SOURCE EXTRACT START

Inverter drives: No sense in fiddling as the world 'burns'
20 Nov 2007
Eddie Kirk explains the variable speed drives market, which has undergone a cathartic revolution since their original introduction
The first volume production drives were launched on the market by Danfoss in 1968 and in the 40 years since the variable speed drives market has undergone a cathartic revolution. In 1968, the drives market lead was held by DC drives although eddy-current couplings remained popular and Ward-Leonard sets were still used widely in the steel and water industries, writes Eddie Kirk.
The raison d'etre of inverter drives was, and still is, that they provide variable speed control of standard, off-the-shelf, cage induction motors. All the other variable speed alternatives incurred significant maintenance commitments and serious production disruption if a failure occurred. However, the uptake of inverter drives was slowed by the significant cost and size of the inverters themselves, not to mention the inherent unreliability of early power components within the drives.

SOURCE EXTRACT END

WHAT TO PRODUCE:
According to the article on inverter drives, which company launched the first volume production drives on the market in 1968?

GIVEN DATA START

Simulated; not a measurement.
{"material": "amorphous Ge₄₇Te₁₉S₁₈Se₁₆", "family": "selector and phase-change alloys", "design": {"base": "Ge", "second": "Te", "second_percent": 19, "third": "Se", "third_percent": 16, "fourth": "S", "fourth_percent": 18}, "nominal_atomic_percent": {"Ge": 47.0, "S": 18.0, "Se": 16.0, "Te": 19.0}, "method": "One cell of this glass, which learned potentials quenched from the melt and DFT then relaxed. One cell's values scatter about the glass's. The melts were cooled under a load, which was chosen to bring six trial glasses near their measured densities. So fast a quench leaves more disorder than a real glass has, and the composition may really crystallise or unmix. VASP then calculated the cells in r²SCAN+rVV10 at one k-point, without spin. A cell counts as relaxed if no force is over 0.15 eV/Å. A learned potential proposes how the ions follow a strain or a field, and directions in which it slides are pinned. That can leave one cell's modulus a fifth too high. The moduli are Voigt's averages, an upper bound. Neighbours are counted within 0.4 Å of the sum of their covalent radii but not across four-membered rings, and their means are over the atoms. The mean bond length averages each kind of bond's median. The formation energy is from the elements' crystals and molecules, whose runs had their own cutoff and k-meshes, with no correction. The electrons' responses are plain r²SCAN's. The spectrum is of independent electrons on a finer mesh, with the empty bands raised by HSE06's shift. Tauc's line is fitted where α is 100,000 to 400,000 per cm. The index is at 1550 nm, from that spectrum alone. The index leaves out the defects' absorption, below the Tauc gap or under 0.25 eV in r²SCAN. A nearly gapless cell's index can be a fifth from the others'.", "check_against_measurements": {"summary": "Against measurements on chalcogenide films and glasses, this method's mean error, and its root-mean-square error in a change, were: density 3% low and 4% (32 cases, and 1 with no value); Young's modulus 14% low and 20% (32 cases); index 7% high and 11% (18 cases); dielectric constant κ 4% high and 24% (8 cases, and 2 with no value); Tauc gap 22% low and 29% (27 cases). Over amorphous materials of all sorts, they were 1% high and 2% for 50 bond lengths, and 1% high and 13% for 53 coordination numbers. Between like materials the Tauc gap did no better than predicting no change. There were too few cases to judge dielectric constant κ. No formation energy or thermal conductivity was compared.", "properties": {"density": {"bar": "met", "least_change_taken_as_resolved": "10%"}, "Young's modulus": {"bar": "missed, with an error in a change of 20%, against a bar of 13% and 44% for predicting no change", "least_change_taken_as_resolved": "22%"}, "refractive index": {"bar": "missed, with an error in a change of 11%, against a bar of 3.5% and 22% for predicting no change", "least_change_taken_as_resolved": "13%"}, "mean bond length": {"bar": "missed, with an error in a change of 2.7% among films, against a bar of 2% and 22% for predicting no change", "least_change_taken_as_resolved": "4%"}, "mean coordination number": {"bar": "missed, with an error in a change of 13% (15% among films), against a bar of 10% and 69% for predicting no change", "least_change_taken_as_resolved": "17%"}}, "failed": {"Tauc gap, between like materials": "an error in a change of 29%, against a bar of 9% and 24% for predicting no change"}}, "atoms_in_the_cell": {"Ge": 47, "S": 18, "Se": 16, "Te": 19}, "density_g_per_cm3": 4.532, "youngs_modulus_gpa": 26.832, "mean_coordination": 2.96, "mean_bond_length_angstrom": 2.521, "formation_energy_ev_per_atom": -0.083, "static_dielectric_constant": 19.419, "refractive_index": 3.657, "tauc_gap_ev": 0.847, "bulk_modulus_gpa": 20.819, "shear_modulus_gpa": 10.439, "electronic_dielectric_constant": 11.055, "hse06_gap_between_levels_at_gamma_ev": 0.669, "failures": [], "structure_from_the_learned_potential": {"cubic_cell_side_angstrom": 14.018, "positions_angstrom": {"Ge": [[5.537, 1.341, 10.091], [7.694, 5.287, 1.229], [13.766, 11.281, 12.189], [13.041, 8.542, 6.062], [13.066, 4.489, 12.527], [5.287, 4.658, 1.939], [2.65, 9.472, 9.96], [7.649, 6.949, 11.955], [2.624, 11.807, 1.645], [1.032, 3.535, 8.093], [11.057, 3.541, 1.705], [8.741, 0.58, 11.609], [10.905, 13.146, 5.071], [12.082, 5.048, 8.582], [7.219, 1.78, 6.774], [2.278, 8.636, 3.125], [5.444, 13.564, 13.822], [13.907, 6.745, 11.548], [0.163, 12.879, 7.558], [12.39, 8.746, 8.471], [10.892, 8.205, 10.422], [12.566, 9.959, 2.249], [7.65, 8.189, 8.641], [3.15, 6.499, 6.523], [6.235, 12.973, 9.884], [5.541, 6.9, 9.065], [12.133, 0.145, 10.397], [2.966, 11.442, 11.858], [11.72, 13.85, 1.271], [3.958, 5.799, 11.895], [9.798, 9.511, 5.023], [2.041, 0.584, 10.058], [5.825, 1.606, 4.685], [13.596, 10.435, 4.521], [0.734, 1.74, 0.319], [1.19, 4.982, 1.244], [5.033, 8.539, 0.71], [2.882, 2.233, 2.868], [4.808, 13.506, 3.91], [7.86, 4.155, 4.447], [6.536, 12.325, 7.456], [5.427, 2.958, 8.154], [0.786, 6.755, 5.867], [9.369, 4.66, 8.55], [10.333, 12.123, 14.002], [7.75, 10.156, 7.169], [4.388, 5.492, 4.285]], "S": [[6.945, 1.889, 11.785], [9.002, 3.057, 6.016], [2.676, 0.025, 3.232], [8.497, 13.051, 10.06], [2.959, 12.607, 9.767], [0.187, 0.394, 11.374], [8.964, 5.549, 3.133], [0.944, 6.897, 3.587], [12.137, 13.834, 8.216], [4.167, 2.776, 1.12], [5.373, 7.669, 11.308], [0.762, 2.898, 2.567], [1.25, 3.75, 13.149], [13.273, 12.556, 5.297], [8.08, 13.686, 6.552], [6.295, 5.275, 5.568], [10.019, 10.548, 7.025], [10.575, 1.727, 10.885]], "Se": [[7.454, 9.325, 4.95], [7.132, 2.484, 2.917], [11.463, 12.181, 11.623], [2.148, 7.619, 11.67], [1.955, 10.446, 4.613], [9.341, 6.939, 7.567], [2.867, 13.25, 13.612], [1.863, 1.31, 7.772], [8.612, 13.851, 13.835], [12.244, 1.867, 0.021], [13.847, 6.871, 9.077], [4.112, 6.242, 0.386], [13.384, 3.356, 9.771], [11.255, 0.862, 3.342], [3.524, 1.901, 11.325], [3.753, 2.877, 4.98]], "Te": [[3.062, 5.07, 8.728], [0.125, 10.525, 9.301], [7.816, 7.833, 0.541], [4.821, 8.256, 3.446], [5.76, 11.928, 2.057], [13.796, 4.307, 5.919], [12.451, 8.795, 12.538], [8.581, 9.353, 10.905], [4.276, 12.396, 6.21], [13.793, 12.168, 1.189], [9.156, 3.761, 13.794], [6.908, 4.544, 9.714], [10.289, 11.257, 3.141], [3.792, 8.826, 7.554], [5.728, 11.403, 11.988], [12.567, 5.739, 0.936], [1.877, 9.208, 0.668], [11.253, 7.431, 4.57], [10.547, 5.681, 11.009]]}}, "structure_relaxed_by_dft": {"cubic_cell_side_angstrom": 14.117, "positions_angstrom": {"Ge": [[5.625, 1.412, 10.021], [7.805, 5.341, 1.244], [13.867, 11.298, 12.298], [13.207, 8.567, 6.178], [13.223, 4.447, 12.765], [5.398, 4.63, 1.983], [2.639, 9.554, 10.03], [7.697, 7.098, 12.184], [2.679, 11.919, 1.635], [0.971, 3.495, 8.094], [11.17, 3.526, 1.74], [8.835, 0.588, 11.554], [10.705, 13.05, 4.944], [12.178, 5.087, 8.692], [7.304, 1.796, 6.867], [2.311, 8.782, 3.197], [5.293, 13.882, 13.765], [14.091, 6.721, 11.669], [0.071, 12.878, 7.491], [12.484, 8.801, 8.595], [10.997, 8.298, 10.577], [12.735, 9.945, 2.215], [7.725, 8.357, 8.814], [3.213, 6.48, 6.621], [6.291, 13.136, 9.822], [5.539, 7.145, 9.215], [12.274, 0.086, 10.448], [2.986, 11.531, 11.88], [11.749, 13.909, 1.295], [4.137, 5.959, 12.005], [9.913, 9.472, 5.071], [2.068, 0.549, 10.091], [5.847, 1.602, 4.782], [13.642, 10.455, 4.557], [0.756, 1.7, 0.358], [1.334, 4.925, 1.347], [5.047, 8.616, 0.773], [2.945, 2.206, 2.924], [4.917, 13.606, 3.874], [7.857, 4.228, 4.505], [6.625, 12.414, 7.408], [5.433, 3.127, 8.121], [0.841, 6.769, 5.927], [9.38, 4.769, 8.747], [10.371, 12.241, 14.019], [7.903, 10.273, 7.263], [4.355, 5.568, 4.259]], "S": [[7.104, 1.994, 11.678], [9.035, 3.131, 6.058], [2.748, 14.117, 3.299], [8.561, 13.228, 9.935], [2.959, 12.67, 9.749], [0.215, 0.322, 11.43], [9.027, 5.592, 3.2], [0.949, 7.059, 3.639], [12.179, 13.804, 8.276], [4.166, 2.774, 1.141], [5.503, 7.899, 11.513], [0.801, 2.82, 2.594], [1.317, 3.758, 13.304], [13.107, 12.544, 5.32], [8.15, 13.78, 6.473], [6.292, 5.394, 5.575], [10.179, 10.621, 7.014], [10.741, 1.688, 10.929]], "Se": [[7.567, 9.309, 5.091], [7.143, 2.521, 2.992], [11.539, 12.232, 11.707], [2.178, 7.728, 11.775], [1.897, 10.689, 4.572], [9.406, 7.046, 7.777], [2.799, 13.361, 13.679], [1.806, 1.245, 7.802], [8.628, 13.931, 13.752], [12.343, 1.853, 0.076], [13.953, 6.915, 9.193], [4.199, 6.276, 0.388], [13.504, 3.361, 9.856], [10.979, 0.768, 3.296], [3.602, 1.838, 11.354], [3.776, 2.916, 5.028]], "Te": [[2.958, 4.995, 8.842], [0.087, 10.624, 9.512], [7.9, 7.94, 0.68], [4.848, 8.369, 3.509], [5.81, 12.17, 1.857], [13.845, 4.347, 5.942], [12.571, 8.793, 12.687], [8.712, 9.47, 11.114], [4.434, 12.238, 6.055], [13.87, 12.264, 1.304], [9.339, 3.835, 13.887], [6.834, 4.758, 9.773], [10.334, 11.08, 3.018], [3.452, 8.941, 7.548], [5.755, 11.653, 11.987], [12.806, 5.707, 1.083], [1.946, 9.294, 0.7], [11.382, 7.359, 4.776], [10.696, 5.744, 11.108]]}}, "run_times": ["melt and quench on a learned NEP in LAMMPS, and an anneal on PET-MAD-S 1.6, 6 runs (100 atoms): 788 to 903 s each on 4 vCPUs (AMD EPYC, Intel Xeon).", "r²SCAN+rVV10 relaxation in VASP, 6 runs (100 atoms): 446 to 1,576 s each on 16 vCPUs (AMD EPYC, Intel Xeon).", "r²SCAN response to a field in VASP, 4 runs (100 atoms): 1,333 to 2,903 s each on 16 vCPUs (AMD EPYC, Intel Xeon).", "r²SCAN+rVV10 force constants in VASP, 4 runs (100 atoms): 465 to 652 s each on 16 vCPUs (AMD EPYC, Intel Xeon).", "r²SCAN+rVV10 elastic constants in VASP, 6 runs (100 atoms): 697 to 1,370 s each on 16 vCPUs (AMD EPYC, Intel Xeon).", "HSE06 levels in VASP, 4 runs (100 atoms): 116 to 204 s each on 16 vCPUs (AMD EPYC, Intel Xeon).", "r²SCAN optical spectrum in VASP, 4 runs (100 atoms): 331 to 640 s each on 16 vCPUs (AMD EPYC, Intel Xeon)."]}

GIVEN DATA END

YOUR SOLUTION:
Danfoss